Friday, January 25th, 2008 • 1:51am • Permalink

Roer Expounded Thusly:

Patrick,
Thank you for your very logical point of view! I do smoke my incredibly light and elegant cigarettes in the few places I am permitted to do so, still endure evil glances from the one non-smoker at the next table, eat extremely healthy, exercise adequately and never have the need to tell anyone how they should live. Yet, -I spend a lot af time on the road- it seems increasingly difficult to find a healthy meal on-the-go. I just see more and more red and yellow, more quick-fix rubbish, and I can’t help myself thinking… If less people supported these unhealthy take-outs, if less people supported having kiddies parties there for the sake of their own laziness only to join smoking people at their house thereafter, with the children , then maybe we could hope for healthier food on-the-go, a healthier approach to life, and minding your own business as well as you possibly can.

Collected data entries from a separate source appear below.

Relaxed structures: PbSe

In PbSe, one Pb atom in 16 was replaced by Au or Bi. All runs used one cell of 32 atoms, in which the atoms and the lattice relaxed.

Au substituting for Pb in PbSe (Fm-3m), 1 in 16, spin-polarized, relaxed in PBE (Quantum ESPRESSO):
{"group": "Im-3m", "cell": {"a": 12.337}, "sites": [["Au", "2a", 0, 0, 0], ["Pb", "6b", 0, 0, 0.5], ["Pb", "24h", 0, 0.2487, 0.2487], ["Se", "8c", 0.25, 0.25, 0.25], ["Se", "12d", 0, 0.25, 0.5], ["Se", "12e", 0, 0, 0.2375]]}

Bi substituting for Pb in PbSe (Fm-3m), 1 in 16, relaxed in PBE (Quantum ESPRESSO):
{"group": "Im-3m", "cell": {"a": 12.412}, "sites": [["Bi", "2a", 0, 0, 0], ["Pb", "6b", 0, 0, 0.5], ["Pb", "24h", 0, 0.2506, 0.2506], ["Se", "8c", 0.25, 0.25, 0.25], ["Se", "12d", 0, 0.25, 0.5], ["Se", "12e", 0, 0, 0.2444]]}
Relaxed structures: YLuSi2O7

In YLuSi2O7, every Lu atom was replaced by Al, Sc or La. Each began in the structure of YLuSi2O7, and the atoms and the lattice relaxed within its symmetry.

YLuSi2O7 (C2), relaxed in PBE (VASP):
{"group": "C2", "cell": {"a": 6.844, "b": 8.955, "c": 4.767, "beta": 102.07}, "sites": [["Lu", "2a", 0, 0.6886, 0], ["O", "2b", 0, 0.0161, 0.5], ["O", "4c", 0.117, 0.4989, 0.2846], ["O", "4c", 0.2265, 0.8473, 0.2222], ["O", "4c", 0.2432, 0.1489, 0.2158], ["Si", "4c", 0.2188, 0.0005, 0.4108], ["Y", "2a", 0, 0.3041, 0]]}

YLaSi2O7 (C2), relaxed in PBE (VASP):
{"group": "C2", "cell": {"a": 7.123, "b": 9.241, "c": 4.784, "beta": 101.13}, "sites": [["La", "2a", 0, 0.7042, 0], ["O", "2b", 0, 0.9648, 0.5], ["O", "4c", 0.1294, 0.5024, 0.2852], ["O", "4c", 0.2121, 0.1497, 0.2346], ["O", "4c", 0.2477, 0.3589, 0.7793], ["Si", "4c", 0.213, 0.9985, 0.4165], ["Y", "2a", 0, 0.3122, 0]]}

YLaSi2O7 (C2), held on the lattice of YLuSi2O7, relaxed in PBE (VASP):
{"group": "C2", "cell": {"a": 6.844, "b": 8.955, "c": 4.767, "beta": 102.07}, "sites": [["La", "2a", 0, 0.7127, 0], ["O", "2b", 0, 0.9582, 0.5], ["O", "4c", 0.1253, 0.5061, 0.2727], ["O", "4c", 0.217, 0.1508, 0.2382], ["O", "4c", 0.2351, 0.354, 0.76], ["Si", "4c", 0.2191, 0.9985, 0.4236], ["Y", "2a", 0, 0.3102, 0]]}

Wednesday, April 9th, 2008 • 4:45pm • Permalink

Steve Expounded Thusly:

Both good comments! I just want to add that, to me, smoking in public (meaning where others are present nearby) is not one’s own business, because the smoke from the cigarette befouls the air everyone else around them has to breathe. So really, someone is minding their own business when asking someone else not to smoke in a public place. But I understand… how far can we go with this idea?

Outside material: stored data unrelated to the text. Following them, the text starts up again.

Hf 1.573 22.029 19.528
B 0 8.06 19.572
Cd 0 12.522 19.684
Hf 1.573 9.742 19.815

A (11-23) slab (56 B, 14 Cd and 35 Hf atoms), relaxed in r2SCAN with the first 43 atoms held:
105
Lattice="5.4497 0 0 2.7249 21.8173 0 0 0 27.199" pbc="T T F"
Cd 6.358 10.588 11.564
B 1.817 3.728 11.655
B 3.633 3.738 11.657
B 3.633 18.42 11.688
B 7.266 18.418 11.687
Hf 5.45 5.371 12.019
Hf 2.725 13.043 12.108
Hf 5.45 20.116 12.064
B 3.633 21.814 12.44
B 7.266 21.812 12.439
B 4.541 14.676 12.47
B 6.358 14.686 12.472
Cd 1.817 7.826 12.563
Hf 2.725 1.693 12.816
Hf 2.725 16.381 12.847
Cd 3.633 10.248 13.1
B 0.908 3.397 13.193
B 4.541 3.388 13.191
B 4.541 18.077 13.223
B 6.358 18.079 13.224
Hf 2.725 5.031 13.555
Hf 5.45 12.703 13.644
Hf 2.725 19.775 13.599
B 1.817 14.336 14.006
B 3.633 14.346 14.008
B 4.541 21.472 13.975
B 6.358 21.473 13.976
Cd 4.541 7.486 14.099
Hf 5.45 1.352 14.352
Hf 5.45 16.041 14.383
Cd 6.358 9.907 14.636
B 1.817 3.048 14.727
B 3.633 3.057 14.729
B 3.633 17.739 14.76
B 7.266 17.737 14.759
Hf 5.45 4.69 15.091
Hf 5.45 19.435 15.135
Hf 2.725 12.363 15.18
B 4.541 13.996 15.542
B 6.358 14.005 15.544
B 3.633 21.133 15.512
B 7.266 21.131 15.511
Cd 1.817 7.145 15.635
Hf 5.49 14.362 7.504
B 3.625 15.726 7.9
B 7.294 15.737 7.904
Hf 5.451 17.49 8.221
Cd 6.511 11.351 8.567
B 3.595 19.113 8.68
B 7.312 19.109 8.679
Hf 5.45 20.819 8.942
Hf 2.751 13.805 9.024
B 0.865 0.674 9.435
B 4.587 0.671 9.432
B 4.557 15.44 9.408
B 6.365 15.449 9.414
Cd 2.038 8.604 9.562
Hf 2.727 2.358 9.707
Hf 2.733 17.095 9.743
Cd 3.779 10.973 9.833
B 4.552 18.797 10.145
B 6.354 18.797 10.144
B 0.883 4.065 10.171
B 4.567 4.064 10.172
Hf 2.718 5.53 10.321
Hf 5.452 13.434 10.546
Hf 2.727 20.473 10.505
Cd 4.713 8.083 10.625
B 1.826 0.331 10.884
B 3.625 0.33 10.884
B 3.639 15.046 10.938
B 7.272 15.041 10.937
Hf 5.449 2.05 11.249
Hf 5.452 16.739 11.327
Hf 2.722 0.995 15.872
Hf 2.725 15.683 15.95
B 0.902 2.692 16.262
B 4.536 2.688 16.261
B 4.549 17.403 16.315
B 6.349 17.403 16.315
Cd 3.461 9.65 16.574
Hf 2.723 4.3 16.653
Hf 2.723 19.078 16.694
Hf 5.456 12.204 16.878
B 1.842 13.668 17.028
B 3.608 13.67 17.027
B 4.546 20.754 17.055
B 6.348 20.753 17.054
Cd 4.395 6.76 17.366
Hf 5.442 0.639 17.456
Hf 5.448 15.375 17.492
Cd 6.137 9.13 17.637
B 1.809 2.284 17.785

How about car pollution? The cars we all drive pollute the air for everyone else who may not drive a car. Is the Civic I drive as guilty of this as those L.A. County school buses that belch thick, visible clouds of fumes? To some, the answer would be yes. How about noise pollution? If an entire neighborhood is being kept awake late into the evening by one apartment full of loud partiers, is that acceptable? At what point is the noise level acceptable vs. being unacceptable? How is that judgement made?

Social responsibility is a tricky subject, especially when a population is more densely compact. When a majority of a population smoked, anyplace and any time, the standards were skewed one way, and anyone wanting to go out to a place with clean air was out of luck. When the new standard drifted to smoking being a nasty, useless, and unhealthy activity, those who still smoke are the ones who are out of luck when they desire to do so around others in public.

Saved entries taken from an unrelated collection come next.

O 7.551 8.098 10.502
O 5.096 3.92 10.584
O 9.864 1.096 10.755
O 5.64 6.451 10.912
Si 0.261 2.396 11.138
Si 1.648 7.565 11.221
O 9.658 3.701 11.352
Zr 3.862 10.39 11.39
O 2.186 9.067 11.513
O 2.695 6.426 11.677
Si 6.813 7.26 11.686
O 7.704 0.218 11.852
O 4.704 1.672 12.06
Si 4.955 3.276 12.085
O 0.283 7.161 12.102
O 1.379 2.136 12.276
O 7.743 6.253 12.592
O 6.298 8.475 12.738
O 3.704 3.912 12.905
O 6.225 3.67 13.068
Zr 9.771 5.75 13.14
Si 7.385 9.742 13.058
O 0.956 4.497 13.459
Zr 2.938 5.671 13.465
O 3.988 9.9 13.493
Si 0.977 2.855 13.691
O 4.973 6.386 13.695
O 9.949 2.311 13.78
O 8.601 8.957 13.773
O 6.794 0.105 14.266
Hf 6.57 5.228 14.338
O 2.714 7.577 14.315
Ba 0.649 9.16 14.294
Hf 4.553 8.243 14.468
O 8.534 4.704 14.8
O 10.28 6.616 14.772
Ba 4.691 1.561 14.912
O 1.892 2.497 14.953
Hf 8.858 2.158 15.427
O 7.301 6.943 15.532
O 2.799 5.115 15.601
Hf 7.688 9.258 15.718
O 5.351 4.684 15.808
O 8.967 0.29 15.885
O 5.622 9.227 16.012
O 7.021 2.519 16.166
Hf 9.026 6.222 16.315
O 4.413 7.145 16.445
Si 4.137 5.541 16.464
O 9.363 8.236 16.463
O 10.106 2.958 16.613
Zr 1.443 3.783 16.634
O 0.262 5.348 17.507
O 3.568 9.992 17.628
Si 7.071 2.756 17.775
O 0.372 10.004 17.829
O 3.776 5.009 17.949
O 7.338 9.487 17.925
O 2.036 2.696 18.01
O 7.23 4.353 18.017
Hf 5.074 8.666 17.958
O 5.888 1.854 18.425
Hf 9.416 8.802 18.429
O 8.262 1.91 18.522
O 8.671 6.782 18.471
Hf 2.025 9.23 18.632
O 3.377 7.73 18.897
O 5.803 7.014 19.035
O 0.538 7.762 19.132
Hf 7.141 0.368 19.415
Ba 0.079 1.762 19.424
Hf 0.172 5.85 19.431
Hf 7.203 5.632 19.516
Ba 3.754 1.783 19.569
Hf 3.897 5.984 19.658
O 5.459 9.945 19.866
O 1.983 5.171 20.047
O 8.905 10.04 20.015
O 9.057 4.846 20.128
O 1.997 10.351 20.143
O 5.46 4.74 20.156
O 0.227 3.181 21.734
O 3.728 3.185 21.73
O 7.225 3.186 21.732
O 0.226 8.43 21.744
O 3.727 8.433 21.746
O 7.226 8.434 21.746
O 0.228 0.454 21.938
O 3.728 0.459 21.933
O 7.23 0.459 21.935
O 0.229 5.709 21.931
O 3.727 5.711 21.931
O 7.232 5.711 21.936
Hf 1.978 4.596 22.216
Hf 5.478 4.599 22.216
Hf 8.98 4.597 22.219
Hf 1.979 9.845 22.229
Hf 5.478 9.846 22.229
Hf 8.977 9.844 22.231
Hf 0.229 1.93 23.318
Hf 3.729 1.935 23.315
Hf 7.229 1.935 23.316
Hf 0.23 7.177 23.325
Hf 3.728 7.178 23.325
Hf 7.23 7.18 23.327
O 1.979 0.787 23.748
O 5.479 0.788 23.746
O 1.981 3.225 23.686
O 5.475 3.227 23.687
O 8.974 3.224 23.689
O 1.978 6.031 23.747
O 5.478 6.032 23.745
O 8.984 6.03 23.749
O 1.978 8.472 23.701
O 5.477 8.472 23.701
O 8.974 8.471 23.703
O 8.979 0.785 23.751

A slab (Ba4Hf24O108Si24Zr4), relaxed in r2SCAN:
164
Lattice="10.5 0 0 0 10.5 0 0 0 30" pbc="T T F"
O 8.537 1.519 5.481
O 7.627 9.33 5.517
O 7.318 6.586 5.583
O 9.685 7.836 5.713
O 0.241 3.421 5.824
O 8.149 4.062 5.756
O 1.026 5.926 5.987
Si 9.214 2.897 6.14
O 5.529 4.662 6.128
Si 8.112 7.9 6.147
Si 7.677 0.293 6.212
Si 7.079 5.138 6.317
O 2.837 4.144 6.375
O 6.146 0.677 6.645
Si 1.261 4.443 6.625
Si 0.442 7.311 6.566
O 1.574 8.473 6.832
Si 4.309 4.074 7.053
O 4.557 2.524 7.366
O 8.451 0.153 7.629
O 9.367 2.627 7.738
O 7.882 7.853 7.768
O 7.405 5.312 7.909
Si 5.653 1.527 7.964
O 10.353 6.924 8.016
O 3.285 7.091 8.129
O 0.984 4.418 8.244
Si 2.449 8.462 8.215
Si 8.473 1.536 8.498
O 4.376 4.827 8.488
O 7.002 2.208 8.568
O 3.362 9.729 8.563
Si 7.291 6.694 8.757
O 5.745 7.101 8.905
Si 0.138 5.559 9.068
Si 4.351 6.326 9.064
O 5.119 0.822 9.293
O 1.335 8.54 9.382
O 9.39 4.888 9.746
Si 3.866 0.033 9.916
O 9.008 1.266 9.976
O 1.26 5.836 10.28
O 7.744 6.786 10.273
O 2.806 1.084 10.567
O 3.979 6.481 10.618
Si 0.772 8.523 10.863
O 4.419 9.616 11.118
O 2.326 3.648 11.155
Ba 7.84 3.639 11.174
O 10.119 7.463 11.173
O 0.135 9.954 11.212
Si 9.85 0.839 11.314
O 0.476 1.964 11.483
Si 2.081 2.116 11.601
Si 1.51 4.963 11.624
Si 8.572 7.24 11.579
O 2.064 8.204 11.796
Si 3.277 7.098 11.919
O 8.033 8.535 12.261
O 8.759 0.961 12.473
O 8.464 5.919 12.519
O 0.253 4.642 12.61
O 2.519 5.831 12.598
Si 4.635 9.428 12.758
O 4.302 7.812 12.932
O 2.49 2.034 13.161
O 6.046 9.865 13.286
Si 9.406 5.029 13.524
O 3.51 10.255 13.579
Zr 8.017 10.002 13.663
O 8.549 3.737 13.847
Si 3.566 1.284 14.209
O 4.963 2.015 14.252
Ba 1.448 7.613 14.607
O 9.62 9.19 14.616
O 9.897 5.908 14.773
O 7.783 0.323 15.546
O 2.797 1.323 15.66
Ba 1.294 3.546 15.681
Ba 6.771 2.798 15.754
O 2.772 5.604 15.903
O 2.48 9.015 16.158
O 7.849 7.907 16.482
Zr 9.041 9.59 16.515
Zr 9.124 6.426 16.681
O 5.088 4.598 16.999
Si 3.952 5.808 16.956
O 0.127 0.505 17.064
O 9.915 4.51 17.111
O 4.61 7.299 17.071
O 10.422 7.836 17.081
Zr 2.19 10.479 17.129
O 3.447 5.576 18.55
O 3.716 10.001 18.573
O 8.896 6.298 18.738
O 9.065 9.621 18.737
O 3.83 2.505 18.837
O 6.354 2.538 18.804
O 9.08 2.523 18.829
O 1.113 2.62 18.829
Hf 5.168 7.955 18.848
O 1.163 9.598 18.948
O 6.277 9.691 18.864
O 6.122 6.134 19.04
Hf 5.049 4.246 19.108
Hf 10.261 4.287 19.075
O 0.911 6.1 19.058
Hf 10.287 0.91 19.16
Hf 10.366 7.874 19.247
Hf 5.054 0.913 19.316
O 3.62 7.824 20.142
Hf 2.466 2.622 20.403
Hf 7.733 2.61 20.368
Hf 2.44 6.018 20.352
Hf 7.634 6.154 20.39
Hf 2.532 9.602 20.427
Hf 7.714 9.593 20.386
O 8.83 4.41 20.508
O 8.857 0.814 20.639
O 3.659 4.34 20.658
O 8.898 7.894 20.662
O 3.667 0.828 20.774
O 1.114 0.874 20.804
O 1.123 4.295 20.834
O 6.356 4.29 20.801
O 6.358 7.93 20.805
O 6.362 0.879 20.861
O 1.184 7.894 20.878
O 2.267 2.6 22.521
O 7.515 2.605 22.501
O 2.266 6.105 22.524
O 7.513 6.109 22.503
O 2.267 9.607 22.523
O 7.512 9.616 22.499
O 4.986 2.607 22.705
O 10.24 2.602 22.709
O 4.983 6.109 22.701
O 10.24 6.106 22.712
O 4.984 9.608 22.703
O 10.24 9.604 22.707
Hf 0.858 0.853 23.004
Hf 6.103 0.858 22.984
Hf 0.855 4.353 23.006
Hf 6.101 4.358 22.984
Hf 0.856 7.856 23.006
Hf 6.1 7.86 22.982
Hf 3.522 2.604 24.103
Hf 8.763 2.603 24.09
Hf 3.522 6.106 24.104
Hf 8.763 6.106 24.09
Hf 3.522 9.606 24.104
Hf 8.763 9.607 24.088
O 2.227 0.858 24.481
O 4.671 0.855 24.521
O 7.471 0.862 24.46
O 9.913 0.852 24.522
O 2.225 4.355 24.48
O 4.669 4.357 24.519
O 7.47 4.36 24.457
O 9.909 4.353 24.521
O 2.226 7.857 24.481
O 4.67 7.856 24.52
O 7.471 7.865 24.453
O 9.91 7.856 24.523

A slab (Ba4Hf24O108Si24Zr4), relaxed in r2SCAN:
164
Lattice="10.5 0 0 0 10.5 0 0 0 29" pbc="T T F"
O 0.289 7.352 5.041
O 8.168 8.371 5.04
O 7.539 0.433 5.199
O 8.546 5.795 5.249
O 2.95 8.216 5.246
O 5.524 9.154 5.171
O 7.878 3.098 5.575
Si 9.219 7.242 5.574
Si 7.068 9.426 5.641
O 3.415 0.221 5.902
O 10.325 4.081 5.946
Si 4.06 9.236 5.901
O 9.895 1.526 5.968
Si 1.636 7.568 5.967
Si 8.265 1.59 6.077
O 1.94 2.366 6.095
Si 8.732 4.411 6.068
Si 0.412 2.685 6.511
O 2.099 6.208 6.74
Si 2.875 1.327 6.945
O 9.375 7.399 7.191
O 1.203 8.597 7.157
O 7.112 9.356 7.273
O 4.313 8.902 7.452
O 4.19 2.051 7.591
O 8.316 4.594 7.612
O 7.849 1.303 7.655
O 9.588 9.929 7.905
Si 10.303 8.498 7.955
O 1.874 0.763 8.135
O 0.317 2.795 8.14
O 5.764 4.244 8.14
O 3.12 4.274 8.165
Si 2.657 5.803 8.215
Si 8.041 10.284 8.241
Si 4.426 3.384 8.494
O 3.954 6.67 8.671
Si 7.292 4.259 8.833
Si 4.037 8.259 8.887
Si 1.037 1.749 9.177
O 1.585 6.142 9.425
O 0.006 8.142 9.501
O 2.596 8.673 9.511
O 7.895 2.953 9.733
O 7.78 0.133 9.808
O 7.337 5.538 9.826
O 10.133 1.3 9.943
O 4.438 2.923 10.038
O 5.158 8.582 9.991
Si 1.462 7.676 10.075
Si 8.553 1.525 10.28
O 1.951 2.429 10.278
Ba 0.197 4.119 11.35
Si 7.427 5.999 11.389
Si 3.579 2.815 11.456
Si 4.998 7.855 11.46
O 3.857 6.764 11.554
O 1.337 7.801 11.648
O 8.946 6.449 11.717
O 6.489 7.27 11.762
O 8.539 1.527 11.926
O 2.762 4.139 11.953
O 7.094 4.675 12.235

Obesity is not the same as any of these more intrusive examples, and I pretty much covered that (inelegantly) in the original post. Smoking is an invasive habit, affecting the space of others. It is not okay, certainly these days, to puff smoke into the face of other people. It may be the case where, some day, it is not okay for cars to belch out poisonous gasses along roads lined with houses and schools and parks. (Already, people think the nasty belching busses and cargo trucks are disgusting compared to newer, less-polluting passenger cars.) Noise pollution is less easy to take a stance on, since noise is not a physical detriment like air pollution. (Though some might argue that not being able to sleep for a few nights thanks to noisy neighbors leads to certain physical repercussions.)

As the population of the planet grows and becomes more crowded, the impact of individuals on one another grows more intense. At what point is it no longer fair for others to befoul the living spaces of others? When must laws dictate what is socially responsible because individuals can’t? It’s a thorny and complicated question, but I feel a good rule to follow is, if one’s actions are legitimately disturbing others, one should choose the more considerate route and make the world that much more livable for everyone.

Wednesday, April 9th, 2008 • 5:30pm • Permalink

Loraine Traverence Expounded Thusly:

Yesterday, a man publicly criticized his girlfriend for smoking . . . he is considerably over weight (obese).

So . . . I “Googled” Smoking vs. Obesity and arrived at Steve’s article from August 2006 . . . without elaborating: BRILLIANT, WELL WRITTEN!